Monday, May 16, 2016

TamilNadu polls: my predictions

Since turning 18, I have exercised my franchise exactly once. I have always been living outside of India for the most part of this century and have missed all the elections since the 1999 national polls including this one.

So had I been in Chennai, instead of in the opposite side of the world, who would I have voted for?

Not for the DMK - Congress alliance. Two families of bandits with vast experience of looting the nation in most imaginative ways between them, coming together - once more - with a clean plate at the election buffet. Under the leadership of M Karunanidhi - who, if the media is to be believed, may actually be alive. A vote for them is not only forgiving their many sins of the past of varying vintages but paving the way for many more, I'm sure, in the future.

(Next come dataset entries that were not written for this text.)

Relaxed structures: CdHgZnTe3

Films of CdHgZnTe3 with (11-20) faces were cut to different thicknesses. Each has the bulk's composition, and bare surfaces. Indices refer to the conventional cell of the ordered crystal (P3m1). The in-plane lattice was held at the bulk's, and all atoms relaxed.

The (11-20) surface of CdHgZnTe3 (P3m1), 4.5 Å film, relaxed in PBEsol (GPAW):
12
Lattice="11.0046 0 0 0 7.7747 0 0 0 15.2492" pbc="T T F"
Te 9.934 1.516 6.174
Te 6.172 6.613 6.181
Te 2.748 4.099 6.422
Hg 7.398 1.103 7.226
Cd 0.162 3.698 7.333
Zn 3.849 6.295 7.263
Cd 0.162 7.586 7.916
Zn 3.849 2.407 7.986
Hg 7.398 4.99 8.023
Te 2.748 0.212 8.827
Te 6.172 2.726 9.068
Te 9.934 5.403 9.075

The (11-20) surface of CdHgZnTe3 (P3m1), 6.7 Å film, relaxed in PBEsol (GPAW):
18
Lattice="11.0046 0 0 0 7.7747 0 0 0 17.4985" pbc="T T F"
Te 6.234 6.453 6.235
Te 10.144 1.28 6.253
Te 2.877 3.949 6.482
Hg 7.487 1.044 6.924
Cd 0.188 3.7 7.014
Zn 3.82 6.273 7.107
Te 2.754 0.208 8.749
Cd 10.91 0.236 8.749
Te 6.214 2.716 8.749
Zn 3.571 2.797 8.749
Te 9.867 5.388 8.749
Hg 6.975 5.453 8.749
Zn 3.82 6.273 10.391
Cd 0.188 3.7 10.484
Hg 7.487 1.044 10.574
Te 2.877 3.949 11.017
Te 10.144 1.28 11.246
Te 6.234 6.453 11.264

The (11-20) surface of CdHgZnTe3 (P3m1), 9.0 Å film, relaxed in PBEsol (GPAW):
24
Lattice="11.0046 0 0 0 7.7747 0 0 0 19.7477" pbc="T T F"
Te 6.203 6.504 6.146
Te 10.094 1.306 6.169
Te 2.9 3.938 6.504
Hg 7.482 1.025 7.026
Cd 0.239 3.611 7.132
Zn 3.864 6.241 7.205
Hg 7.162 5.285 8.446
Cd 10.971 0.143 8.536
Zn 3.615 2.702 8.686
Te 2.785 0.14 8.858
Te 6.243 2.663 8.876
Te 9.972 5.315 8.862
Te 9.972 1.428 10.886
Te 2.785 4.027 10.889
Te 6.243 6.551 10.871
Zn 3.615 6.59 11.062
Cd 10.971 4.031 11.212
Hg 7.162 1.398 11.301
Zn 3.864 2.353 12.543
Cd 0.239 7.498 12.615
Hg 7.482 4.913 12.722
Te 2.9 0.05 13.244
Te 6.203 2.617 13.602
Te 10.094 5.193 13.579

And call me old fashioned but I have a thing against family/dynastic politics. Particularly if they have the fake-Gandhi and *.nidhi names. Oh and I'll also pass the opportunity to have a 93-year old three-wived, conniving fossil as a Chief Minister! And finally, remember, Congress-tainted DMK presence will do no help to pass any legislation in the parliament.

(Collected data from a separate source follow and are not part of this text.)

Relaxed crystal structures

LaWB4 (Cmmm), relaxed in r2SCAN:
{"group": "Cmmm", "cell": {"a": 7.619, "b": 9.757, "c": 3.747}, "sites": [["La", "4i", 0, 0.3021, 0], ["W", "4g", 0.1642, 0, 0], ["B", "4h", 0.3625, 0, 0.5], ["B", "4j", 0, 0.0893, 0.5], ["B", "8q", 0.2202, 0.1541, 0.5]]}

LaWB4 (Pbam), relaxed in PBEsol:
{"group": "Pbam", "cell": {"a": 6.145, "b": 11.903, "c": 3.712}, "sites": [["La", "4g", 0.1238, 0.1508, 0], ["W", "4g", 0.1269, 0.4175, 0], ["B", "4h", 0.2779, 0.3171, 0.5], ["B", "4h", 0.3596, 0.4672, 0.5], ["B", "4h", 0.3888, 0.0454, 0.5], ["B", "4h", 0.476, 0.1888, 0.5]]}

LaLuWB6 (Pbam), relaxed in r2SCAN:
{"group": "Pbam", "cell": {"a": 9.36, "b": 11.897, "c": 3.66}, "sites": [["La", "4g", 0.8216, 0.0845, 0], ["Lu", "4g", 0.4446, 0.1295, 0], ["W", "4g", 0.142, 0.1828, 0], ["B", "4h", 0.0565, 0.0718, 0.5], ["B", "4h", 0.2551, 0.0854, 0.5], ["B", "4h", 0.2958, 0.2349, 0.5], ["B", "4h", 0.1287, 0.3159, 0.5], ["B", "4h", 0.4825, 0.2842, 0.5], ["B", "4h", 0.0925, 0.4753, 0.5]]}

La3YW4B16 (Pm), relaxed in r2SCAN:
{"group": "Pm", "cell": {"a": 6.149, "b": 3.719, "c": 11.902, "beta": 89.78}, "sites": [["Y", "1a", 0.1254, 0, 0.149], ["La", "1a", 0.8757, 0, 0.85], ["La", "1a", 0.3756, 0, 0.6503], ["La", "1a", 0.625, 0, 0.3481], ["W", "1a", 0.1272, 0, 0.4148], ["W", "1a", 0.8742, 0, 0.5806], ["W", "1a", 0.372, 0, 0.9202], ["W", "1a", 0.6257, 0, 0.084], ["B", "1b", 0.2784, 0.5, 0.3127], ["B", "1b", 0.7234, 0.5, 0.6817], ["B", "1b", 0.2233, 0.5, 0.8196], ["B", "1b", 0.7835, 0.5, 0.183], ["B", "1b", 0.3589, 0.5, 0.4651], ["B", "1b", 0.6415, 0.5, 0.5311], ["B", "1b", 0.1384, 0.5, 0.9713], ["B", "1b", 0.8625, 0.5, 0.0346], ["B", "1b", 0.3853, 0.5, 0.0486], ["B", "1b", 0.61, 0.5, 0.957], ["B", "1b", 0.1117, 0.5, 0.5433], ["B", "1b", 0.8906, 0.5, 0.4522], ["B", "1b", 0.4722, 0.5, 0.1898], ["B", "1b", 0.5233, 0.5, 0.8133], ["B", "1b", 0.0233, 0.5, 0.6871], ["B", "1b", 0.9778, 0.5, 0.3064]]}

LaWB4 (Pbam), relaxed in r2SCAN:
{"group": "Pbam", "cell": {"a": 6.188, "b": 24.002, "c": 3.748}, "sites": [["La", "4g", 1.0031, 0.2005, 0], ["La", "4g", 0.7545, 0.0496, 0], ["W", "4g", 0.5043, 0.1661, 0], ["W", "4g", 0.2543, 0.0841, 0], ["B", "4h", 0.6557, 0.2159, 0.5], ["B", "4h", 0.1049, 0.0345, 0.5], ["B", "4h", 0.7375, 0.1413, 0.5], ["B", "4h", 0.0211, 0.1086, 0.5], ["B", "4h", 0.2685, 0.1477, 0.5], ["B", "4h", 0.4903, 0.1027, 0.5], ["B", "4h", 0.3554, 0.219, 0.5], ["B", "4h", 0.4036, 0.0315, 0.5]]}

LaWB4 (P6/mmm), relaxed in r2SCAN:
{"group": "P6/mmm", "cell": {"a": 3.114, "c": 7.701}, "sites": [["W", "1a", 0, 0, 0], ["La", "1b", 0, 0, 0.5], ["B", "4h", "1/3", "2/3", 0.2087]]}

Not for the ADMK. If DMK is the devil (quite rightly), the ADMK is definitely the deep sea (again, quite rightly). As far as corruption credentials go, the DMK and ADMK are conjoined twins with two separate bank accounts. On top of corruption and sycophancy, you must throw inefficiency into the mix this time around. Cases in point: the Chennai deluge and the loss of industrial investment to the state (source: Indian Express). They may not have family baggage but with an ailing leader (officially a spinster), the sister family and the sycophants circling around and no trace of a second tier leadership worth talking about, this is a slowly ticking bomb.

Not for the PMK. Granted that they have adopted a different approach for this election: going it alone in all constituencies, announcing the CM candidate, taking an early and consistent stand on abolition of alcohol, although with no convincing plans on how to offset the loss in revenue and prevent illicit liquor problems. But I can't look past their history: after all this is still the same tree felling party playing caste politics. And the problems of La Famiglia politics hangs like a cloud over this set up too.

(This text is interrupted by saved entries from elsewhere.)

Relaxed surfaces of TaRuNiB2 (Imm2)

Miller indices refer to the conventional cell with roughly a = 3.1 Å, b = 4.6 Å, c = 7.2 Å. A slab's termination, or an adsorbate's site, needn't be the most stable one. Unless it was free, the lattice is the bulk crystal's, which may come from another functional.

A (110) slab (24 B, 12 Ni, 12 Ru and 12 Ta atoms), relaxed in r2SCAN with the first 30 atoms held:
60
Lattice="5.5245 0 0 0 7.0545 0 0 0 30.6897" pbc="T T F"
Ru 3.48 1.421 11.929
Ta 0.717 2.097 11.929
Ru 0.717 4.948 11.929
Ta 3.48 5.624 11.929
B 1.79 0.008 12.713
B 4.553 3.535 12.713
Ni 2.518 3.506 13.245
Ni 5.281 7.033 13.245
B 3.246 0.008 13.777
B 0.484 3.535 13.777
Ru 1.557 1.421 14.561
Ta 4.319 2.097 14.561
Ru 4.319 4.948 14.561
Ta 1.557 5.624 14.561
B 5.392 0.008 15.345
B 2.63 3.535 15.345
Ni 0.595 3.506 15.877
Ni 3.358 7.033 15.877
B 1.323 0.008 16.409
B 4.086 3.535 16.409
Ru 5.159 1.421 17.193
Ta 2.396 2.097 17.193
Ru 2.396 4.948 17.193
Ta 5.159 5.624 17.193
B 3.469 0.008 17.976
B 0.707 3.535 17.976
Ni 4.197 3.506 18.508
Ni 1.435 7.033 18.508
B 4.925 0.008 19.04
B 2.163 3.535 19.04
B 4.403 2.308 7.959
Ni 3.507 0.18 8.113
Ni 0.446 3.488 8.224
B 3.917 3.864 8.326
B 1.647 6.958 8.654
Ru 0.017 1.204 9.268
Ta 2.532 2.143 9.278
Ta 5.312 5.63 9.303
Ru 2.52 5.013 9.415
B 3.645 0.033 10.105
B 0.951 3.621 10.133
Ni 4.443 3.495 10.573
Ni 1.668 0.001 10.74
B 5.121 0.044 11.138
B 2.432 3.512 11.155
Ta 0.494 2.099 19.824
Ta 3.276 5.593 19.823
Ru 3.207 1.405 19.857
Ru 0.48 4.932 19.865
B 1.608 7.015 20.591
B 4.345 3.517 20.659
Ni 5.041 0.021 21.053
Ni 2.317 3.513 21.162
B 0.354 3.46 21.789
B 3.101 7.012 21.769
Ru 1.418 1.332 22.177
Ru 4.285 4.992 22.215
Ta 4.176 2.046 22.396
Ta 1.464 5.555 22.38
B 5.456 0.038 23.024

A (121) slab (12 B, 6 Ni, 6 Ru and 6 Ta atoms), relaxed in r2SCAN with the first 10 atoms held:
30
Lattice="4.4801 0 0 -0.1116 6.4268 0 0 0 24.5249" pbc="T T F"
Ru 3.264 0.994 11.012
B 3.082 5.091 11.198
Ni 4.313 3.396 11.376
B 1.11 1.733 11.539
Ta 0.908 5.817 11.732
Ru 2.079 3.453 12.793
B 2.008 1.123 12.979
Ni 3.128 5.855 13.157
B 4.405 4.192 13.32
Ta 4.314 1.849 13.513
Ru 0.974 2.529 7.697
B 0.974 0.22 7.759
B 3.294 3.269 7.942
Ni 2.088 4.993 7.863
Ta 3.216 0.962 8.203
Ru 4.335 5.022 9.14
B 4.221 2.704 9.4
Ni 1.012 0.955 9.678
B 2.186 5.736 9.75
Ta 2.065 3.385 9.936
Ru 0.881 5.92 14.62
B 0.855 3.592 14.725
Ni 2.07 1.851 14.889
B 3.355 0.169 15.072
Ta 3.142 4.224 15.414
Ru 4.322 1.819 16.223
B 4.174 6.016 16.553
Ni 0.926 4.228 16.669
B 2.083 2.519 16.865
Ta 2.098 0.216 16.964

Not for the PWF (the miscellany) either. An LTTE sympathizer. Tired communists. The so called Dalit champion and an actor with questionable qualifications. (Reminds me of a strictly for Tamils-only Rajini clip: Oru dhaadi, oru mottai, naalu school pasanga! Ippo suthuveengalae??) An alliance of convenience with no common ideology other than the self-assumed "alternate" to the old-school Dravidian dispensations. A noble and lofty goal, no doubt, but they possess neither the cohesion nor the clout to pull of anything more than a seat or two.

That leaves us with the BJP. Forced to go alone because they couldn't stitch together a half-decent alliance in the time they had. A national party trying to be relevant in a state that cannot (and will not) follow what Mr. Modi shouts from the pulpit. Based on what they are trying to do rather clumsily in New Delhi, a vote for them is a vote for clean(er) governance and that is something that Tamil Nadu can do with now. And paint me an optimist but I nurse the hope that in the near future they could become a political force to reckon with in the state. So, yes, I would have voted for them.

Let's pretend that the readers of this blog - both of them - ask me the next question: who do I think shall win? Well, I'm no political pundit and my knowledge is gleaned from the comments section of click-bait articles on Tamil publications. But given that any pol. pun is only taking an educated guess and is as likely to get it wrong as the next guy on the street, let me throw my hat into the ring too.

For all the talk about this being a "multi-cornered" contest, this will continue to be a closely fought dog fight between ADMK and the DMK. Given that as a state we have the dubious distinction of alternating between these two sets of thieving groups, history may be smiling at the DMK this time. But Rs. 1,76,000 crores is a figure that has been tattooed on people's minds. Not an easy amount to forget or forgive, the recent flood mismanagement notwithstanding. One look at the faces of Raja and K'mozhi and those memories come flooding back and I have to watch a few Dr. Subramaniam Swamy videos on YouTube to feel better. So here is my prediction: the marginally lesser of the two evils - that's ADMK for non-Tamilians - could scrape through by a slim margin. Perhaps even with the help of BJP?

With that out of the way, I'll join the rest of the state with bated breath for the 19th.